Write a design document

I read this blog post and spent some time thinking about how writing skills have helped me become a better engineer so far (and how they could help in the future!).

My first job was at a place where ALL communication happens in a public IRC channel. This basically meant that you need to be good at written communication to be able to have meaningful impact. So I understood the need to be able to write well implicitly very early. However, I didn’t really explicitly think of these benefits until I started working for Stripe which has a pretty big writing culture.

Here’s what I got: It is generally a good idea to write a design doc before starting a project. No matter how small the project is, if you think it’ll take you longer than a week, spend a few hours writing a design document. Try to list out the work that you’ll need to do. Think of how you’ll release the changes. Think of people who’d be interested in looking at your work and get those people to review it.

Why write words instead of code?
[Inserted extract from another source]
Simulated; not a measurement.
{"formula": "CsLaP4O12", "space_group": "P2_1", "property": "relaxed structure and ground state", "method": {"name": "B3LYP", "program": "dft", "in_general": "The crystal is relaxed with density functional theory in a plane-wave PAW code, using B3LYP, a hybrid functional that was fitted to molecules, with a fifth of exact exchange, with spin. DFT starts from a learned potential's guess (PET-MAD or PET-OMat) where that lies near the starting structure, and from the starting structure too where the guess goes far. A few collinear magnetic orders are tried wherever a moment survives, and the relaxation keeps the starting symmetry unless such an order lowers it. All this is at 0 K, for perfectly ordered crystals, without zero-point energy, spin–orbit coupling, a Hubbard U or long-range dispersion forces. Here r²SCAN relaxes each crystal first and searches its magnetic orders. B3LYP then relaxes it again on a coarser k-mesh, and its energy is corrected to the usual mesh by the change that r²SCAN shows between the two. In HSE06, where we tested it, that leaves an error of about 2 meV per atom in an insulator, and up to 20 in a metal. Where both functionals give a crystal no moments and a gap of over 0.15 eV, and r²SCAN shows that the coarser mesh displaces its structure, that is corrected in the same way."}, "structure": {"cell": {"a": 7.335, "b": 9.422, "c": 8.975, "beta": 99.36}, "sites": [["Cs", "2a", 0.1733, 0.0017, 0.1715], ["La", "2a", 0.2981, 0.8347, 0.6985], ["P", "2a", 0.1477, 0.4588, 0.5435], ["P", "2a", 0.1942, 0.411, 0.2275], ["P", "2a", 0.415, 0.6135, 0.076], ["P", "2a", 0.4371, 0.2258, 0.6234], ["O", "2a", 0.0038, 0.8705, 0.8162], ["O", "2a", 0.0382, 0.8921, 0.4906], ["O", "2a", 0.1681, 0.5918, 0.6335], ["O", "2a", 0.226, 0.4877, 0.3898], ["O", "2a", 0.2304, 0.5405, 0.1201], ["O", "2a", 0.285, 0.345, 0.6341], ["O", "2a", 0.3402, 0.3012, 0.228], ["O", "2a", 0.3505, 0.084, 0.5942], ["O", "2a", 0.3546, 0.6872, 0.9312], ["O", "2a", 0.4312, 0.7794, 0.4728], ["O", "2a", 0.4303, 0.0096, 0.9091], ["O", "2a", 0.4572, 0.7339, 0.204]], "relaxed_in": "B3LYP", "starting_structure": "a measured one from the Crystallography Open Database", "before_relaxation": {"space_group": "P2_1", "cell": {"a": 7.218, "b": 9.254, "c": 8.864, "beta": 99.38}, "sites": [["Cs", "2a", 0.174, 0, 0.1749], ["La", "2a", 0.2978, 0.8346, 0.6973], ["P", "2a", 0.1474, 0.459, 0.544], ["P", "2a", 0.1946, 0.411, 0.2282], ["P", "2a", 0.4168, 0.6121, 0.0731], ["P", "2a", 0.4393, 0.2267, 0.6251], ["O", "2a", 0.005, 0.8675, 0.8175], ["O", "2a", 0.0374, 0.8892, 0.489], ["O", "2a", 0.1624, 0.5924, 0.6349], ["O", "2a", 0.2231, 0.4913, 0.3886], ["O", "2a", 0.2305, 0.54, 0.117], ["O", "2a", 0.2875, 0.3465, 0.6333], ["O", "2a", 0.3433, 0.3007, 0.2329], ["O", "2a", 0.3521, 0.0841, 0.5941], ["O", "2a", 0.3567, 0.6851, 0.9257], ["O", "2a", 0.423, 0.7828, 0.4651], ["O", "2a", 0.4263, 0.0062, 0.9106], ["O", "2a", 0.4607, 0.7361, 0.1993]]}}, "values": {"volume_Å3_per_atom": 17.0, "density_g_per_cm3": 3.19, "formation_energy_eV_per_atom": -2.649, "band_gap_eV": 7.34, "least_direct_gap_eV": 7.37, "magnetic_order": "none"}, "measured": ["Measured at an unlisted temperature: a = 7.218 Å, b = 9.254 Å, c = 8.864 Å and β = 99.38° (Sun et al., Acta Crystallographica E, 2004; COD 2203259). The relaxed volume is 4.8% larger. In the measured cell, the relaxed fractional coordinates put every atom within 0.09 Å of its measured place."], "notes_on_the_results": {"notes": ["Relaxed CsLaP₄O₁₂: space group P2_1, 36 atoms in the primitive cell, 17.00 Å³ per atom, 3.19 g/cm³", "Neighbours: Cs has 10 O at 3.09 to 3.88 Å [2 more O at 4.02 to 4.12 Å]. La has 8 O at 2.44 to 2.65 Å. P1, P2, P3 and P4 have 4 O at 1.48 to 1.62 Å. O1 has 1 P at 1.49 Å, 1 La at 2.58 Å and 2 Cs at 3.46 and 3.72 Å. O2, O3, O7 and O11 have 1 P at 1.48 to 1.49 Å, 1 La at 2.50 to 2.65 Å and 1 Cs at 3.09 to 3.39 Å. O4 and O6 have 2 P at 1.60 to 1.61 Å (133 to 146° apart). O5 and O12 have 2 P at 1.60 to 1.62 Å (131 to 134° apart) and 1 Cs at 3.25 to 3.64 Å. O8 and O10 have 1 P at 1.48 Å, 1 La at 2.44 to 2.58 Å and 1 Cs at 3.69 to 3.88 Å. O9 has 1 P at 1.48 Å and 1 La at 2.49 Å. The shortest Cs–P distance is 3.77 Å.", "Formation energy: −2.649 eV per atom, from bcc Cs (space group Im-3m), double hcp La (space group P6_3/mmc), black P (space group Cmce; measured enthalpies usually start from red P or else from white P, which lies higher) and O₂ molecules.", "Magnetism: no moments.", "r²SCAN had relaxed the crystal to 16.51 Å³ per atom.", "Band gap (B3LYP): 7.34 eV, indirect, from the zone-boundary point k = (0.5, 0, 0) to Γ. The least direct gap is 7.37 eV, at Γ. On this structure r²SCAN's gap is 5.74 eV, and direct, at the zone-boundary point k = (0.5, 0, 0). Here k is in the reciprocal axes of the conventional cell."]}, "run_times": {"this_calculation": ["The learned potential PET-MAD, first guess at the structure, which DFT may not use (36 atoms): 20 s on 4 vCPUs (AMD EPYC).", "r²SCAN single point, 3 runs (36 atoms): from 18 s (16 k-points, spin-polarised) to 37 s (60 k-points) on 16 vCPUs, summing to 77 s.", "r²SCAN single point (36 atoms, 6 k-points): 20 s on 4 vCPUs (AMD EPYC).", "r²SCAN relaxation (36 atoms, 16 k-points, 9 steps): 30 s on 16 vCPUs (AMD EPYC).", "B3LYP relaxation (36 atoms, 6 k-points, 9 steps): 69 s on 16 vCPUs (AMD EPYC).", "r²SCAN single point with band energies, 2 runs (36 atoms, 16 k-points): 68 s (bands at 41 k-points) and 2.8 min (bands at 70 k-points) on 16 vCPUs (Intel Xeon).", "B3LYP single point with band energies (36 atoms, 12 k-points, bands at 4 k-points): 47 s on 16 vCPUs (AMD EPYC).", "Together these used 2.1 vCPU-hours."]}}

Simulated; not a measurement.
{"material": "amorphous Ge₂₇In₁₅Te₅₈", "nominal_atomic_percent": {"Ge": 27.0, "In": 15.0, "Te": 58.0}, "how_its_cells_were_made": "A learned potential (a NEP) cooled 6 melts of about 100 atoms (starting temperature 1200 K) at 0.7 to 2.1 K/ps, under 0.3 GPa, and another, PET-MAD, annealed them. VASP, in r²SCAN+rVV10 without spin, then relaxed each glass's atoms and volume at 0 K. The melts were cooled under a load, which was chosen to bring six trial glasses near their measured densities. So fast a quench leaves more disorder than a real glass has, and the composition may really crystallise or unmix.", "cell": "Number 5 of 6. One cell's values scatter about the glass's.", "atoms_in_the_cell": {"Ge": 26, "In": 14, "Te": 56}, "structure": {"method": "A learned potential's quench, last relaxed in r²SCAN+rVV10 by our DFT code.", "cubic_cell_side_angstrom": 14.743, "positions_angstrom": {"Ge": [[9.45, 11.55, 3.08], [7.07, 5.49, 13.39], [14.19, 7.42, 1.42], [4.18, 2.51, 11.0], [12.84, 7.92, 10.43], [5.21, 11.3, 9.82], [7.05, 8.45, 10.88], [13.14, 13.24, 1.3], [13.22, 4.28, 10.62], [0.61, 6.12, 5.14], [12.47, 4.18, 2.07], [10.02, 2.78, 11.37], [4.01, 13.57, 9.87], [8.2, 5.36, 4.43], [4.91, 8.69, 8.32], [1.67, 10.23, 4.73], [5.19, 13.57, 6.29], [12.92, 14.71, 4.67], [1.74, 10.45, 8.96], [5.74, 9.34, 3.92], [1.31, 7.99, 8.42], [5.69, 2.92, 4.68], [0.61, 4.71, 9.22], [12.51, 1.07, 6.85], [3.39, 5.37, 13.16], [1.04, 4.49, 13.88]], "In": [[10.06, 13.44, 14.19], [1.8, 0.41, 7.52], [3.9, 12.59, 2.11], [9.0, 0.03, 6.13], [2.36, 1.17, 3.55], [8.28, 2.55, 1.28], [12.91, 11.44, 11.98], [13.87, 0.95, 13.31], [9.07, 9.19, 6.72], [2.65, 9.18, 0.94], [6.34, 8.88, 0.04], [6.81, 14.72, 12.41], [11.53, 7.29, 4.25], [8.95, 11.81, 9.97]], "Te": [[10.27, 2.26, 7.25], [11.02, 11.19, 0.84], [7.71, 8.51, 2.46], [4.55, 0.89, 8.23], [10.82, 13.35, 11.43], [7.9, 1.59, 10.39], [3.25, 6.73, 7.27], [0.84, 7.07, 10.86], [12.6, 1.68, 10.87], [13.92, 7.11, 7.22], [14.65, 12.94, 13.64], [14.39, 8.4, 3.88], [10.02, 3.35, 3.34], [14.7, 2.47, 7.11], [11.56, 6.83, 1.39], [2.62, 13.69, 5.25], [13.57, 10.39, 9.42], [9.98, 6.4, 6.4], [4.85, 3.27, 13.56], [6.03, 3.96, 2.3], [6.98, 11.88, 11.96], [3.11, 10.25, 11.18], [11.71, 0.78, 0.39], [3.17, 3.34, 5.1], [10.97, 10.13, 4.87], [4.13, 0.5, 1.52], [12.01, 8.94, 12.76], [7.08, 4.04, 6.52], [4.0, 6.01, 10.67], [0.32, 8.82, 14.2], [6.64, 0.45, 4.48], [6.86, 5.65, 10.62], [13.96, 12.63, 5.92], [4.4, 6.75, 0.41], [3.97, 0.03, 12.23], [4.52, 11.01, 14.51], [0.78, 5.21, 1.69], [8.46, 8.1, 13.2], [13.36, 5.07, 13.14], [1.39, 2.01, 14.55], [1.38, 13.26, 9.58], [9.4, 3.93, 13.73], [7.63, 14.56, 0.39], [9.47, 9.05, 9.55], [8.08, 12.38, 7.39], [1.44, 2.69, 10.91], [14.36, 1.17, 2.81], [3.34, 8.28, 3.62], [6.0, 11.89, 3.87], [13.01, 4.76, 4.68], [3.73, 10.83, 7.15], [10.69, 4.97, 10.1], [1.3, 11.57, 2.38], [12.44, 13.49, 8.06], [10.49, 14.1, 3.75], [6.5, 8.18, 6.14]]}}, "density": {"method": "The volume that VASP's r²SCAN+rVV10 gave after the learned potential's quench.", "known_error": "It was about 4% under the measured density in 32 chalcogenide glasses and films.", "g_per_cm3": 5.51}, "thermal_conductivity": {"method": "Calculated by the harmonic theory of Allen and Feldman, in r²SCAN+rVV10 without spin, by our plane-wave PAW DFT code. That relaxed the cell's atoms again at its volume, to 0.003 eV/Å, and found its force constants by perturbation theory, at 300 eV and Γ. They were interpolated to 4×4×4 wavevectors. The long-ranged forces of the Born charges are left out in this cell, where the filled and empty levels at that k-point, which may be a defect's, lie within 0.5 eV, and the levels there are smeared by 0.05 eV. A mode's diffusivity sums its couplings to the others by the heat flux, and we gave that sum's delta function a Gaussian's standard deviation of 0.32 meV, which is four spacings of the lower half of the modes. The modes have Bose–Einstein statistics, and the structure is frozen at every temperature. Anharmonicity, the long free paths of sound waves, any electrons' heat and a film's interfaces are left out.", "known_error": "It usually reads low, and it failed its check on changes. For about 35 chalcogenide glasses and films at room temperature, it gave a median of about 0.75 of the measured value, and 0.6 to 1.15 for eight in ten. Most bulk selenides read about 0.7, as did Ge₂Sb₂Te₅, the best-measured film, while one laboratory's films and two Te-rich glasses mostly read high. It followed the changes among bulk Ge–Ga–Se glasses, but among like tellurides it did worse than assuming none. Other temperatures are unchecked, and many such glasses soften or crystallise below 600 K.", "at_300_k_w_per_m_k": 0.136, "along_x_y_and_z_at_300_k_w_per_m_k": [0.138, 0.133, 0.136], "by_temperature_w_per_m_k": {"100 K": 0.127, "150 K": 0.132, "200 K": 0.134, "250 K": 0.135, "300 K": 0.136, "400 K": 0.136, "500 K": 0.137, "600 K": 0.137}, "notes_on_the_results": {"cautions": ["Its response to a field was very uneven, or off by over 10% by the program's estimate, so it was run again without the field."]}}, "notes_on_the_results": {"remarks": ["3 of the 6 melts showed Bragg peaks at first, and ended amorphous only when cooled again, faster."]}, "run_times": ["r²SCAN+rVV10 relaxation, perturbation theory with a field and Allen–Feldman sums in our DFT code (96 atoms): 995 s on 16 vCPUs (AMD EPYC).", "r²SCAN+rVV10 relaxation, perturbation theory and Allen–Feldman sums in our DFT code (96 atoms): 843 s on 16 vCPUs (AMD EPYC)."]}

There are a number of advantages:

  • Writing a design document down to the nitty gritty details helps you figure everything out yourself. I worked on a lot of projects willy nilly, without much planning and I can see now how good planning early on would have helped me execute on these projects better.

  • Writing a design document allows coworkers (or other opinionated people) to communicate their opinions to you early. That way, you can resolve disagreements and (more importantly) get better ideas early on, making it much much easier to execute. It’s not fun rewriting an entire pull request because code review brought up significant issues or because code review revealed a much easier way to do what you want to do.

  • Writing a design document keeps you honest. Once you have a design document fleshed out, you know what tasks you need to finish. If you’re the kind who puts deadlines or milestones into design docs, maybe you even know the dates when you should finish such stuff.

  • It helps you become better at estimating work. One of the skills that I’ve been trying to develop is being able to make realistic estimates on how long a project would take. It’s harder than it looks, I have a tendency of being overly optimistic, or just missing things that will need to be done. When you’re writing a story of how you’d finish a project, you’re made to go through ALL the things that you need to do, and making better estimates is easier.

Also, the future is remote and asynchronous, it’s probably best to brush up on those writing skills, they’re gonna be good skills to have when your teammates work in a completely different time zone.